Balabac has so much to offer in terms of island hopping experience. There is a total of 31 islands in Balabac, Palawan. Many of these are home to communities that constitute the 20 barangays in this municipality, and many still that offer pristine beaches for those seeking off-the-beaten summer destinations.
Hali shot too many beautiful photos of our Balabac island hopping experience, and honestly it’s very difficult to choose just a few. I would post everything here if I could.
Island hopping in the southern edge of Palawan
Of the islands in Balabac, Onuk Island is probably the most sought after. It is a private property of Mayor Shuaib, and you need to get permission from him personally to visit the islands. Ask assistance from your boat contact to talk with the Mayor. Currently, Onuk Island is off-limits to packaged tour operators. As such, the best chances of visiting Onuk Island is through going via a DIY trip.
Since we haven’t visited Onuk Island due to security issues this coming election, I’ll just focus on the islands that we’ve personally been to.
• • • • •
- Instructions to follow
According to the Balabac island hopping text, who must personally give permission for a visit to Onuk Island?

- Dataset excerpt
• • • • •
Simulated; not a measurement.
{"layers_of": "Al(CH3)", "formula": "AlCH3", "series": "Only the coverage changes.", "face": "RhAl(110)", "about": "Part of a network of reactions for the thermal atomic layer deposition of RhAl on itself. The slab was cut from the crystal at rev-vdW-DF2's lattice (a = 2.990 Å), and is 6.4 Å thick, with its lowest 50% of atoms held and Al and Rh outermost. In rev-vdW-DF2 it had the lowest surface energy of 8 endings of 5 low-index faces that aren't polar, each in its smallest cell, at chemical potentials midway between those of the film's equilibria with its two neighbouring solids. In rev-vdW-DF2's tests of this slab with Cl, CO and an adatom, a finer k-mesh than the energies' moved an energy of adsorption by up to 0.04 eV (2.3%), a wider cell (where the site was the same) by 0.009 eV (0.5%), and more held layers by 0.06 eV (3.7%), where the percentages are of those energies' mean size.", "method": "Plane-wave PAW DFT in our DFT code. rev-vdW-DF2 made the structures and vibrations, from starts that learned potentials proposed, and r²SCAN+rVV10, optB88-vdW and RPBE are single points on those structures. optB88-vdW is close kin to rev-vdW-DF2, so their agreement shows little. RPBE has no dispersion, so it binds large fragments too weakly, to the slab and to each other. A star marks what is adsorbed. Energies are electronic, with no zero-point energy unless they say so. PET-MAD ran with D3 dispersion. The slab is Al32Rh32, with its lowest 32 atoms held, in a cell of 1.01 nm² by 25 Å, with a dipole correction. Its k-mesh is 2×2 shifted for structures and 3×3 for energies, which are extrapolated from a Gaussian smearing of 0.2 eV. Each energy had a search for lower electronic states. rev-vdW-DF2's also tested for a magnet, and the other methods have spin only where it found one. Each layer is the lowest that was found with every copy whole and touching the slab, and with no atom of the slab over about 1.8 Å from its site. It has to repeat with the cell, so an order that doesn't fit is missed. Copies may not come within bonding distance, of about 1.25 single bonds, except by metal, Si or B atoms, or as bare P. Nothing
• • • • •
- Output of the exercise
Mayor Shuaib